Robot automates Solid Fat Content determination
Robot automates Solid Fat Content determination
Wednesday, 01 April 2009 01:00
In the food industry, fats and oils are important raw materials for the production of a wide variety of products. A key quality parameter of any fat or oil is the Solid Fat Content (SFC) value. Nowadays the SFC value is measured using advanced NMR techniques.
The procedure to determine SFC has been documented in the standard ISO 8292:1991 (AOCS Cd 16b-93 for the US), which describes the precisely controlled sample conditioning and measuring procedures. In cooperation with industry, Da Vinci Europe Laboratory Solutions B.V. (DVE) has developed a robot system that automates all requirements.
A fat sample is taken from a production batch and is divided over a number of 150 x 10 mm glass test tubes. The sample type determines the number of test tubes to be used. Electronics control various peltier-effect heated/cooled tubes racks in a range of 0.0 – 80.0 ± 0.1°C, water/oils baths are no longer required. According to the ISO standard the operator positions the tubes in the 'in-tray' (60.0°C). From now on, the robot takes care of tube transfers to other trays, the NMR for final SFC reading, and discarding analyzed tubes.
After melting at 60.0°C, all sample tubes are cooled to 0.0°C in the following tray, then individual tubes are typically distributed to 10.0, 20.0, 30.0, 35.0, and 40.0°C trays. After a (ISO) specified time, the SFC value is determined by the NMR and the test tube is discarded.
Critical for the SFC measurement are the accuracy and stability of the tray temperatures, and the custom peltier-effect trays were designed to easily comply with the ISO standards.
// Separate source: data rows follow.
First-principles data

| Compound | Symmetry | Case | Functional | Remark | Result |
|---|---|---|---|---|---|
| a-Ta2O5 with an OH site density of 4.7 sites/nm² | - | tricarbonyl(trimethylenemethane)ruthenium adsorbed on a full inhibitor layer of butanethiol (bound by BuSH + OH* → C4H9S* + H2O; 3.1 per nm²), in-plane cell area 1.27 nm², pressure of the gas 10 Pa | transition-state theory on optB88-vdW//r2SCAN+rVV10 | not checked against measurements; one patch of a glass that a learned potential made; the slab has a lower form; with estimated vibrations | lg θeq for molecular adsorption at 250 °C, with no reactions considered -6.3 |
| InGaZnO4 with an amorphous structure | - | O atom (bonded to 1 In, 1 Ga and 2 Zn; 2.88 Å from the defect) at an O vacancy holding one H (charge +1; as H on metal; the missing O was bonded to 1 In, 2 Ga and 1 Zn; nearest metals Ga at 1.9 Å, Zn at 2.1 Å, In at 2.3 Å, Ga at 2.5 Å and Ga at 2.9 Å) | r2SCAN meta-GGA | such values missed their lab check; a learned potential made the glass | ¹⁷O quadrupolar coupling constant C_Q 2.74 MHz; electric-field-gradient (EFG) asymmetry η 0.24 |
| GaN | - | Mn_Ga defect, net spin moment: 4 μB for charge 0, 5 μB for charge -1 | HISS + one-dimensional multiphonon theory with HSE06 coupling | such values missed their lab check badly, and real capture can be far faster | direct NMP electron capture cross section, 300 K, charge state 0 7.7e-23 cm² |
| α-quartz SiO2(0001) with 9.7 geminal silanols per nm² | - | recoil ejection of Si(OH)2 from the surface, kick along the outward normal to the group Si(OH)2 as a whole, which has 2 Si-O bonds to the surface and whose Si lies 1.00 Å below the highest atom, 1.44 nm² cell at 0 K | r2SCAN molecular dynamics | not checked against measurements; may be off, as the trajectory didn't conserve energy well; the threshold for a recoil of one of its atoms alone could be quite different | threshold recoil energy (at which the Si leaves as SiO(OH)2) 16.6 eV |
| adsorbate-free Ru(0001) | - | surface Ru atom (bonded to 9 Ru, and to Zr of the adsorbate; 0.1 Å below the adsorbate-free surface's top heavy atom) beside intact adsorbed ZrCl4, at a coverage of 0.99/nm² | r2SCAN+rVV10 | - | shortest Ru–Ru bond length 2.53 angstrom; upper end of the Ru–Ru bond-length range 2.73 angstrom; ruthenium–zirconium bond distance to the adsorbate 2.36 angstrom |
| TiSi2 | Fddd, #70 | freestanding 0.85 nm thick membrane with (001) surface orientation, made, 4-atomic-layer slab, axes chosen so that a < b < c | r2SCAN meta-GGA | this method missed its lab check on elements' work functions | Φ 3.63 eV |
| polar orthorhombic (Pca21) ZrO2 with Gd on 6.25% of the cation sites and compensating vacancies on 1.56% of the O sites | - | (001) film at -2% biaxial strain, one quasi-random Zr30Gd2O63 cell | r2SCAN+rVV10 | not checked against measurements | a-axis lattice constant 5.171 angstrom; cell length b 4.986 angstrom; c 5.196 angstrom |
| TaCl5 + SiH2Cl2 → Ta(SiHCl2)Cl4 + HCl (silylation, gas phase) | - | - | transition-state theory with Eckart tunneling on PBE0-D3(BJ)//ωB97X-D3(BJ) | not checked against measurements | log10(k∞/cm³ molecule⁻¹ s⁻¹) at 100 °C -33.0; log10(k∞/cm³ molecule⁻¹ s⁻¹) at 200 °C -29.1; log10(k∞/cm³ molecule⁻¹ s⁻¹) at 300 °C -26.5; log10(k∞/cm³ molecule⁻¹ s⁻¹) at 400 °C -24.6 |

Another critical factor is the period of time a tube resides in a tray. The ISO standard specifies these residence times to be in the range 1-180 minutes. The advanced DVE robot scheduling software guaranties accuracy, no matter where the tube is located
The DVE application software integrates NMR control SW (Bruker), temperature control and logging, all wrapped in a comprehensive easy-to-use operator interface. For example, the interface allows easy sample registration using barcodes and each barcode is used to certify all measured details per tubes including tray position, current temperature, origin and NMR results.
After SFC determination, a data set is stored in a local database for laboratory reporting and a sub-set of abstracted data is transmitted to the company LIMS.